▶ _EXERCISE DETAILS_: Copy the lines below verbatim. Begin with the first and end with the line containing "α 0.06 eV Å".

-- RECORDS SHOWN follows --

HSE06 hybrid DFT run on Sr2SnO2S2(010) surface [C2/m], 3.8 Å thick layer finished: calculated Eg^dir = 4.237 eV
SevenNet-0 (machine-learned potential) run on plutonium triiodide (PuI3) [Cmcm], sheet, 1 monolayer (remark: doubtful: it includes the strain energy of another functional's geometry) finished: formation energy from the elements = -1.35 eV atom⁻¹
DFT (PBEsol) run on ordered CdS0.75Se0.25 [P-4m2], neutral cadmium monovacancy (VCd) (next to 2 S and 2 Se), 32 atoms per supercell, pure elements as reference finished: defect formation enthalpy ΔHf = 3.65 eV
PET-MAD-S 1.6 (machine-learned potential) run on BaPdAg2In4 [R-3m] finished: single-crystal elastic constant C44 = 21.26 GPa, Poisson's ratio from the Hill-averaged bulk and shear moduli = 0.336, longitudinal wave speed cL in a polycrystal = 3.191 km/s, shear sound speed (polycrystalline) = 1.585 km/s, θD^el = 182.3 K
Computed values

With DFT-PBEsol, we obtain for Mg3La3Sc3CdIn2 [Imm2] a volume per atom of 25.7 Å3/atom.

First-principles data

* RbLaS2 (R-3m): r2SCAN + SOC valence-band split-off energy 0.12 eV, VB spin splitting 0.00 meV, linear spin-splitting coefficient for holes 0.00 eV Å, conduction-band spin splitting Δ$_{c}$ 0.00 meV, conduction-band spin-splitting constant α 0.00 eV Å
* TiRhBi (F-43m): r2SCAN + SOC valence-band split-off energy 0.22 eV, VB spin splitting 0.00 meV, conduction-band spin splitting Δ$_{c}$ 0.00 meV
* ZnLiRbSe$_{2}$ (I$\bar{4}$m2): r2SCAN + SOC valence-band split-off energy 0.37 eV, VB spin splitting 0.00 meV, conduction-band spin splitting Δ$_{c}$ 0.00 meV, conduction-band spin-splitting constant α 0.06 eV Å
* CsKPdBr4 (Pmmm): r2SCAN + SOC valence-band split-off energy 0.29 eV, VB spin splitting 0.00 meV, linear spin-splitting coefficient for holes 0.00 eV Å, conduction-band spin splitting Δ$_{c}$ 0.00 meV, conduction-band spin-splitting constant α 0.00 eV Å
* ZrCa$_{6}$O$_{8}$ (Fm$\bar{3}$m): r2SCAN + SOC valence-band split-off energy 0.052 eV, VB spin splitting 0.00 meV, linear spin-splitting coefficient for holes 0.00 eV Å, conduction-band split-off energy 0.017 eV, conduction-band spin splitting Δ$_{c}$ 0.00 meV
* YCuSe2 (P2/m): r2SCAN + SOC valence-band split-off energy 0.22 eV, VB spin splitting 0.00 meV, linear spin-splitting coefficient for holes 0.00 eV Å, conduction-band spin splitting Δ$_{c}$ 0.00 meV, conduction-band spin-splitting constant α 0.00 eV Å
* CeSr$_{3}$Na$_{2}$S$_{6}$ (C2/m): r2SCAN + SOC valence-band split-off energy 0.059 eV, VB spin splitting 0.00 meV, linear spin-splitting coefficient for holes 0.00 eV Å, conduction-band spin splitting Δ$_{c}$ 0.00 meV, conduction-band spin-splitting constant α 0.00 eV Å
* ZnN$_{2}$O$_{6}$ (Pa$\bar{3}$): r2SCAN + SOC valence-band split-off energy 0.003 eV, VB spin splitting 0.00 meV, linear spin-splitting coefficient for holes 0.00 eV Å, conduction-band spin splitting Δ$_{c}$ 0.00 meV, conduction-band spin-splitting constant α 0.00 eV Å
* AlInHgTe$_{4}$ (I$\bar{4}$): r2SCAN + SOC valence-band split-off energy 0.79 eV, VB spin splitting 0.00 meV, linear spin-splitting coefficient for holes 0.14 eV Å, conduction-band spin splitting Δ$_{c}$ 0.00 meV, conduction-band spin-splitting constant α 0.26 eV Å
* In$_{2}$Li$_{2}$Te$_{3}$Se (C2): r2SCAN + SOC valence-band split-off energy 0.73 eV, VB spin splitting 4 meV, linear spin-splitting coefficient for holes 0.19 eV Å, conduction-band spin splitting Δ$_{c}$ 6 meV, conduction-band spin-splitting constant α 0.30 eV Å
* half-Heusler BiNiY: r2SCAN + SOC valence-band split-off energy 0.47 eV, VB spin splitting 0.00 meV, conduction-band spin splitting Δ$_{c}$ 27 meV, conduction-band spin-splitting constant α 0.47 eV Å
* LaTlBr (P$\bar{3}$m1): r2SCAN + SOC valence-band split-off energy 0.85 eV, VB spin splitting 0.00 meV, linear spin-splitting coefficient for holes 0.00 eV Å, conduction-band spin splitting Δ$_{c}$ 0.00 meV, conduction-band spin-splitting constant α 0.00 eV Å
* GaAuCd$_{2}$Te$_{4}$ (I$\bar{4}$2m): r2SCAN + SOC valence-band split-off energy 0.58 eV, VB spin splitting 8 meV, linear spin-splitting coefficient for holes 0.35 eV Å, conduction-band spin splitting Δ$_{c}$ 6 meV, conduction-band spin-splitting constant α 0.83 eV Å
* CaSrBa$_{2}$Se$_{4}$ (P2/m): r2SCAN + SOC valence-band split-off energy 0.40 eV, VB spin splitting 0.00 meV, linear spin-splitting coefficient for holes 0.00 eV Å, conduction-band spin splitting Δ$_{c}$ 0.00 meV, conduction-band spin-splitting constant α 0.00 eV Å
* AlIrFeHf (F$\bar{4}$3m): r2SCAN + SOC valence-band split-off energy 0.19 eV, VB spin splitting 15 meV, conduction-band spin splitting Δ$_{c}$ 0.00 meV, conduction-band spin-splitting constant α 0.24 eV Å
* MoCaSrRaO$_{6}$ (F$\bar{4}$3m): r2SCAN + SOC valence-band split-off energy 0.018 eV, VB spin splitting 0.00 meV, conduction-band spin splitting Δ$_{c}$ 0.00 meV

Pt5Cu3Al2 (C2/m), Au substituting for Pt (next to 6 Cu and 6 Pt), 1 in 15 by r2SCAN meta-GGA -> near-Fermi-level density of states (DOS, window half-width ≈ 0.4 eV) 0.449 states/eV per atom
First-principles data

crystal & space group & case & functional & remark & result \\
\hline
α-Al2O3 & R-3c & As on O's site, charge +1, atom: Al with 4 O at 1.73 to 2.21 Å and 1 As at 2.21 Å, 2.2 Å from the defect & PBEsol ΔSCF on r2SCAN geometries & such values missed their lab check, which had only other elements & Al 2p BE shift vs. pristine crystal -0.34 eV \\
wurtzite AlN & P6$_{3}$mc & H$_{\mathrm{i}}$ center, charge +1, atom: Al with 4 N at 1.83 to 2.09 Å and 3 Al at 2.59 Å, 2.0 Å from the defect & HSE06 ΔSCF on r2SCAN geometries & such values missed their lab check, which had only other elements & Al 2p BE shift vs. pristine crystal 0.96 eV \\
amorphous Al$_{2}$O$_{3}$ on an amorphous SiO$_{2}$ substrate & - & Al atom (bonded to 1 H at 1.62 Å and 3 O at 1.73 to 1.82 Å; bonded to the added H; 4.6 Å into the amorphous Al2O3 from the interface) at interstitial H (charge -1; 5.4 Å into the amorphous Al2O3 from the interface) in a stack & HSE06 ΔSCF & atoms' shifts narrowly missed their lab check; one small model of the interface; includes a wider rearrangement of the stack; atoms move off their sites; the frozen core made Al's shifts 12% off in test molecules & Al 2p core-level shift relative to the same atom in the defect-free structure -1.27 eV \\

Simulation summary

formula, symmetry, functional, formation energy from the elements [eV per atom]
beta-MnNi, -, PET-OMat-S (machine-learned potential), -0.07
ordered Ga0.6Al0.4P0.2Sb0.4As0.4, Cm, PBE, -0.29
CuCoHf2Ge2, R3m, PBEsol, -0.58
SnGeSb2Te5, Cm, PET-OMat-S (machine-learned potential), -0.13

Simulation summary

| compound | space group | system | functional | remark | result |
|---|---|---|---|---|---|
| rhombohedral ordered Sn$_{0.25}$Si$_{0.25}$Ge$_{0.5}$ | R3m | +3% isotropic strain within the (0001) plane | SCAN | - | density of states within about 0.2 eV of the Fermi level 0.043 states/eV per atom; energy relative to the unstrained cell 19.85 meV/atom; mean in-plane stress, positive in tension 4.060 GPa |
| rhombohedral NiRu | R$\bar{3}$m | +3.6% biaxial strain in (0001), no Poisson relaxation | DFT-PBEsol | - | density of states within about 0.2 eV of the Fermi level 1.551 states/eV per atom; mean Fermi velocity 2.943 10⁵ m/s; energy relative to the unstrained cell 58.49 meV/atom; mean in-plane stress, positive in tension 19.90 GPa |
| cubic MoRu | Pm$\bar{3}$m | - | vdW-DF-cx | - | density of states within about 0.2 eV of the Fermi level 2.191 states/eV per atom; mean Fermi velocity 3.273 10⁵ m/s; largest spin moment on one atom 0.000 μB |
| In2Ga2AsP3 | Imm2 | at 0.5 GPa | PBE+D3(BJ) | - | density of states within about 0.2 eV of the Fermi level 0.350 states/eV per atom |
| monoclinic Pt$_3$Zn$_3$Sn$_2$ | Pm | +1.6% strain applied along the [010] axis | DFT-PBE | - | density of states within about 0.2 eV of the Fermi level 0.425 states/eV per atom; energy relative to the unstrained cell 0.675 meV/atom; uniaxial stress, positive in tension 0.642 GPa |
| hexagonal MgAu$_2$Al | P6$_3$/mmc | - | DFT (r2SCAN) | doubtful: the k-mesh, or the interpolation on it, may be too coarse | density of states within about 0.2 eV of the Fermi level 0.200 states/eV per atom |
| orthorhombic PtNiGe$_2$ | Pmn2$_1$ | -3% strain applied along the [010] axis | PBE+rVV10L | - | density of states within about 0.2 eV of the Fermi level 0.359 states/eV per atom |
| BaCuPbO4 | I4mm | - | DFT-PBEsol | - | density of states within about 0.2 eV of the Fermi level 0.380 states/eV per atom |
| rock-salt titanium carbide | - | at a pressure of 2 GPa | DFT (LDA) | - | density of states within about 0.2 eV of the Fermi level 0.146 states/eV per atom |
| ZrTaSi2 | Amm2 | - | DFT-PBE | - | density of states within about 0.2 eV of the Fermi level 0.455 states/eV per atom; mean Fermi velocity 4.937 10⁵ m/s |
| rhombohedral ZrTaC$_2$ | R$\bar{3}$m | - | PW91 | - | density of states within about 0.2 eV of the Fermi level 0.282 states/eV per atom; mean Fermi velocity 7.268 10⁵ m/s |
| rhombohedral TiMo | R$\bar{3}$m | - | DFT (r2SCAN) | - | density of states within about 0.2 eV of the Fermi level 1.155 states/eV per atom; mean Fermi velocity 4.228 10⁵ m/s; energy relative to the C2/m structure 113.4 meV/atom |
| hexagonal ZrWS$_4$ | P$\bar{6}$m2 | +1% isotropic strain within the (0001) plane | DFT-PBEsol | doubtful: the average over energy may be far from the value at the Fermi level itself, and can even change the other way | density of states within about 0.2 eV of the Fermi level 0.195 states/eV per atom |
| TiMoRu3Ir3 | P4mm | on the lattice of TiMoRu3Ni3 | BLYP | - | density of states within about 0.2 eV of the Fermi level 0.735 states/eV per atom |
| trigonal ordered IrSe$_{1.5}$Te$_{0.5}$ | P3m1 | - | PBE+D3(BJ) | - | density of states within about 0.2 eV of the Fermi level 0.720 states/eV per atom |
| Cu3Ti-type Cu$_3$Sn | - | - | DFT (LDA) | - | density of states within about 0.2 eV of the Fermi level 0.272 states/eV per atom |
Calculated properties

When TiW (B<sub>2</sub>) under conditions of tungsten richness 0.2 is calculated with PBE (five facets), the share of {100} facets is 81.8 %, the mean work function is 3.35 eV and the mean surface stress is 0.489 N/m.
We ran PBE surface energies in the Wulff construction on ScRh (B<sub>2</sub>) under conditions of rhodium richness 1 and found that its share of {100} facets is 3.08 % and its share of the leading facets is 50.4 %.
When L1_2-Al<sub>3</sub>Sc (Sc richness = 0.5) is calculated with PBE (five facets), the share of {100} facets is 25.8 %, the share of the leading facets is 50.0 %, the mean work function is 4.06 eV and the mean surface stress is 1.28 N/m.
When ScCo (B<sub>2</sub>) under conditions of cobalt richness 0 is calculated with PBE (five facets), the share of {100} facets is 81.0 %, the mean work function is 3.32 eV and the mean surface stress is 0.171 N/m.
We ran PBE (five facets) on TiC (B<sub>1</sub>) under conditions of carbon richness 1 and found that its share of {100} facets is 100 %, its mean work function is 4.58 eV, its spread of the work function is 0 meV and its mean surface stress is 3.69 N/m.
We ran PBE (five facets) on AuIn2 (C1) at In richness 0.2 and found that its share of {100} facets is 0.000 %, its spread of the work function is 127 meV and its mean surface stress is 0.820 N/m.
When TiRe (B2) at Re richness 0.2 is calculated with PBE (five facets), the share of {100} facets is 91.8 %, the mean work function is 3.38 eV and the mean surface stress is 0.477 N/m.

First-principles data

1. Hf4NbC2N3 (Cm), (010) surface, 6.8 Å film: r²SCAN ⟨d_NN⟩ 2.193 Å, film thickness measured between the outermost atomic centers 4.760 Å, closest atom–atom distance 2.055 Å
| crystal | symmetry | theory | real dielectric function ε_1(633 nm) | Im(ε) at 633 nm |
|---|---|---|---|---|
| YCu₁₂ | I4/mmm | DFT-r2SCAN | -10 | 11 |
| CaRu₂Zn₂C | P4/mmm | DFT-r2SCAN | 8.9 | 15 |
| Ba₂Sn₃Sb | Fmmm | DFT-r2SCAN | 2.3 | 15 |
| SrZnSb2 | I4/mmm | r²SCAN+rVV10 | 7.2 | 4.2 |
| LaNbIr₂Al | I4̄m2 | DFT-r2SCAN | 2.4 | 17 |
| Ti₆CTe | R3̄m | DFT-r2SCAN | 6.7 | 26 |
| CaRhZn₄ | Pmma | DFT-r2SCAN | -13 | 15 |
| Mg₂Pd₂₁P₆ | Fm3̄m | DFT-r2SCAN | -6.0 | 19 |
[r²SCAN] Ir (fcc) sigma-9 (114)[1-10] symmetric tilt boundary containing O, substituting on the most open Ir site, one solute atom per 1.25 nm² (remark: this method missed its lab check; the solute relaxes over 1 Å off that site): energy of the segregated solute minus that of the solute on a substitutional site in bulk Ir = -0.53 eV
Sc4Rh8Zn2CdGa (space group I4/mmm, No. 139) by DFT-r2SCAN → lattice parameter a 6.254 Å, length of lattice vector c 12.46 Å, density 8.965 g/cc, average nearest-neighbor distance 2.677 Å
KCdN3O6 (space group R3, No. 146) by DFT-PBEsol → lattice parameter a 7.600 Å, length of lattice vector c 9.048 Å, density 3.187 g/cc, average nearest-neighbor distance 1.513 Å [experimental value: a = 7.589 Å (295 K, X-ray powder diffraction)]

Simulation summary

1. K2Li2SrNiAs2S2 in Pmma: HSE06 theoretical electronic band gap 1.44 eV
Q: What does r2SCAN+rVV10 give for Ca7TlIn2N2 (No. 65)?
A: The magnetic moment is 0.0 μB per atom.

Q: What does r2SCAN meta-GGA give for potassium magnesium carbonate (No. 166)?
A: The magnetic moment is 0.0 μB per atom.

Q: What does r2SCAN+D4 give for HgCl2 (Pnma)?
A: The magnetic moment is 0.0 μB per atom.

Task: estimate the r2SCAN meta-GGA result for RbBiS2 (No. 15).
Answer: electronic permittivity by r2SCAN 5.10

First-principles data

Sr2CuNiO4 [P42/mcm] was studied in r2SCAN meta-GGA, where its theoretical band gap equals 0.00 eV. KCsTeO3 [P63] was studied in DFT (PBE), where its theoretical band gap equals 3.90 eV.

-- RECORDS SHOWN concluded --

▶ _RESULT OF THE TASK_:
HSE06 hybrid DFT run on Sr2SnO2S2(010) surface [C2/m], 3.8 Å thick layer finished: calculated Eg^dir = 4.237 eV
SevenNet-0 (machine-learned potential) run on plutonium triiodide (PuI3) [Cmcm], sheet, 1 monolayer (remark: doubtful: it includes the strain energy of another functional's geometry) finished: formation energy from the elements = -1.35 eV atom⁻¹
DFT (PBEsol) run on ordered CdS0.75Se0.25 [P-4m2], neutral cadmium monovacancy (VCd) (next to 2 S and 2 Se), 32 atoms per supercell, pure elements as reference finished: defect formation enthalpy ΔHf = 3.65 eV
PET-MAD-S 1.6 (machine-learned potential) run on BaPdAg2In4 [R-3m] finished: single-crystal elastic constant C44 = 21.26 GPa, Poisson's ratio from the Hill-averaged bulk and shear moduli = 0.336, longitudinal wave speed cL in a polycrystal = 3.191 km/s, shear sound speed (polycrystalline) = 1.585 km/s, θD^el = 182.3 K
Computed values

With DFT-PBEsol, we obtain for Mg3La3Sc3CdIn2 [Imm2] a volume per atom of 25.7 Å3/atom.

First-principles data

* RbLaS2 (R-3m): r2SCAN + SOC valence-band split-off energy 0.12 eV, VB spin splitting 0.00 meV, linear spin-splitting coefficient for holes 0.00 eV Å, conduction-band spin splitting Δ$_{c}$ 0.00 meV, conduction-band spin-splitting constant α 0.00 eV Å
* TiRhBi (F-43m): r2SCAN + SOC valence-band split-off energy 0.22 eV, VB spin splitting 0.00 meV, conduction-band spin splitting Δ$_{c}$ 0.00 meV
* ZnLiRbSe$_{2}$ (I$\bar{4}$m2): r2SCAN + SOC valence-band split-off energy 0.37 eV, VB spin splitting 0.00 meV, conduction-band spin splitting Δ$_{c}$ 0.00 meV, conduction-band spin-splitting constant α 0.06 eV Å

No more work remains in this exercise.